This Car Has a Hidden Toilet Under the Seat — And You Can Activate It by Voice

Your Next Road Trip Car Might Come With Its Own Bathroom

We’ve all been there. You’re cruising down the highway, miles from the nearest exit, and nature decides to make an urgent announcement. It’s one of those universal driving experiences that nobody talks about but everybody dreads. A Chinese automaker thinks it finally has the answer — and it involves a toilet hidden underneath your passenger seat.

Seres, the Chongqing-based electric vehicle manufacturer behind the Aito brand, has officially received a patent for an in-car toilet system. Filed in April 2025, the patent was granted authorization number CN224104011U on April 10, 2026. Whether or not it ever reaches actual production remains to be seen, but the engineers clearly put serious thought into the concept.

A Surprisingly Clever Design

At its core, the system works like a drawer built into the floor of the vehicle. A compact toilet unit sits mounted on a sliding rail assembly beneath the passenger seat, tucked completely out of sight when not in use. When nature calls, passengers can slide it out manually — or, in the most hands-free touch of all, activate it using the car’s voice command system.

That last detail might be the most remarkable part of the whole concept. The idea of telling your car to “open the toilet” with the same casual tone you’d use to change a song is either deeply futuristic or deeply unsettling, depending on your perspective.

Once deployed, the unit functions similarly to what you’d find in a motorhome or long-distance coach. Waste is collected in an onboard storage tank that requires manual emptying between uses. To keep things from getting unpleasant, the system includes a rotating heating element that evaporates liquid waste and dries solid matter, along with a fan and exhaust pipe designed to channel odors out of the vehicle entirely. Tailgating an Aito on the highway may become something people think twice about.

Why This Actually Makes Sense in China’s EV Market

To understand why an automaker would pursue this idea, you need to understand just how competitive China’s electric vehicle landscape has become. With dozens of brands fighting for the same buyers, automakers have increasingly turned to unconventional features to stand out. Built-in massage seats, karaoke systems, mini-fridges — these are no longer novelties in Chinese EVs, they’re selling points.

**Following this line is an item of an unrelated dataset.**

Neural-network predictions (not simulated directly)

When Mg3W2Al18 (#227) is calculated with ML-r2SCAN (remark: without LO-TO splitting), the highest zone-center phonon frequency is 419 cm⁻¹.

An in-car toilet fits neatly into that strategy, particularly for buyers who take long road trips, go camping, or live in areas where rest stops are sparse. Seres specifically cited these scenarios in its patent filing, framing the toilet as a practical solution for extended drives rather than a gimmick.

The space-saving approach also makes engineering sense. Electric vehicles already sacrifice underfloor real estate to battery packs, making extra features harder to integrate. By converting dead space beneath a seat into functional storage for the toilet unit, the design avoids eating into cabin room or cargo capacity.

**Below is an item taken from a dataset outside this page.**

ML-HSE gives trigonal LaScWO6 [P312] an optical dielectric constant of 4.15. ML-r²SCAN gives orthorhombic ordered Hg0.5Zn0.5F2 [Cmc2_1] an optical dielectric constant calculated with r2SCAN of 2.91. ML-HSE gives trigonal Ni3Bi4P2Se11S3 [P-3m1] an optical dielectric constant of 9.6. ML-r²SCAN gives monoclinic Cs3Cd2NbS6 [C2/c] an optical dielectric constant calculated with r2SCAN of 4.24. ML-r²SCAN+U and HSE06 gives tetragonal Rb4VMo2O3F13 [I4/m] an optical dielectric constant of 2.28. ML-r²SCAN gives CaMgSi6Ge2O18 [P4mm] an optical dielectric constant of 2.57. ML-r²SCAN and HSE06 gives triclinic Gd3Mg3Mn3CoO12 [P-1] an optical dielectric constant of 4.25. ML-r²SCAN predicts that orthorhombic CaScO(BO3) [Pnma] has an optical dielectric constant calculated with r2SCAN of 3.34. ML-HSE gives Rb2LiYBr6 [Fm-3m] an optical dielectric constant of 3.05. ML-HSE gives monoclinic Al4SnSe7 [Pc] an optical dielectric constant of 5.65. ML-r²SCAN predicts that orthorhombic Ca2Tl4Cr2GeSe5 [Pnma] has an optical dielectric constant calculated with r2SCAN of 10.9. ML-HSE gives tetragonal InSeF [P-4] an optical dielectric constant of 4.80. ML-r²SCAN and r²SCAN+rVV10 predicts that tetragonal Ba3TiS5 [I4/mcm] has an optical dielectric constant of 5.66. ML-HSE predicts that orthorhombic Fe2Te3O8 [Cmc2_1] has an optical dielectric constant of 4.15. ML-HSE predicts that tetragonal Ir(SO4)2 [P4_32_12] has an optical dielectric constant of 3.55. ML-r²SCAN gives triclinic Zr24SbO47 [P1] an optical dielectric constant of 5.23. ML-r²SCAN predicts that orthorhombic Mg8Cd3BeS12 [Pna2_1] has an optical dielectric constant of 4.25. ML-r²SCAN gives ZnAl3SiN5 [Cm] an optical dielectric constant calculated with r2SCAN of 4.48. ML-r²SCAN predicts that triclinic Rb2Sc2ZnSnS7 [P-1] has an optical dielectric constant calculated with r2SCAN of 5.00. ML-r²SCAN predicts that rhombohedral CdPtS3 [R-3] has an optical dielectric constant calculated with r2SCAN of 11.4. ML-r²SCAN predicts that rhombohedral Sr6P3N [R-3] has an optical dielectric constant calculated with r2SCAN of 5.90. ML-PBEsol+U gives tetragonal Ca3Fe2PtO8 [I4/mmm] an optical dielectric constant of 6.34. ML-HSE predicts that monoclinic Mg2LaVO5 [Cm] has an optical dielectric constant of 4.10. ML-HSE gives Pb5Th4TiO15 [Cm] an optical dielectric constant of 4.84.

Predictions of a model fitted to DFT for materials that may not exist (not calculations)

nickel(II) antimonate [#2]; ML-r2SCAN+U, with HSE06's ε∞; εs: 10.0
monolayer WSSe (Se side down) on Rh(111); ML-r2SCAN+rVV10 with HSE06 band edges (remark: this method failed a lab check); Schottky barrier height for electrons: 1.14 eV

The Challenges Still Ahead

Of course, patents are not the same as production vehicles, and this idea faces some real-world hurdles. Drainage and waterproofing in a tight chassis present genuine engineering challenges. The longevity of a sliding rail mechanism built to survive years of daily use is another question. And then there’s the matter of smell — even with fans and heating elements, keeping a car-sized space truly odor-free is a tall order.

Beyond the mechanical challenges, there’s also the human factor. Using a toilet inside a quiet, enclosed vehicle — particularly a near-silent EV — is a different experience than ducking into a gas station restroom. Privacy, noise, and simple social awkwardness could make adoption difficult regardless of how well the engineering works.

This isn’t even the first time an in-car toilet has existed, technically speaking. A custom Rolls-Royce Silver Wraith from the 1950s reportedly featured one beneath the passenger seat. The idea has been around for decades — it just hasn’t caught on yet.

Whether Seres’ version changes that remains to be seen. For now, it’s one of the more creative solutions to one of driving’s oldest problems.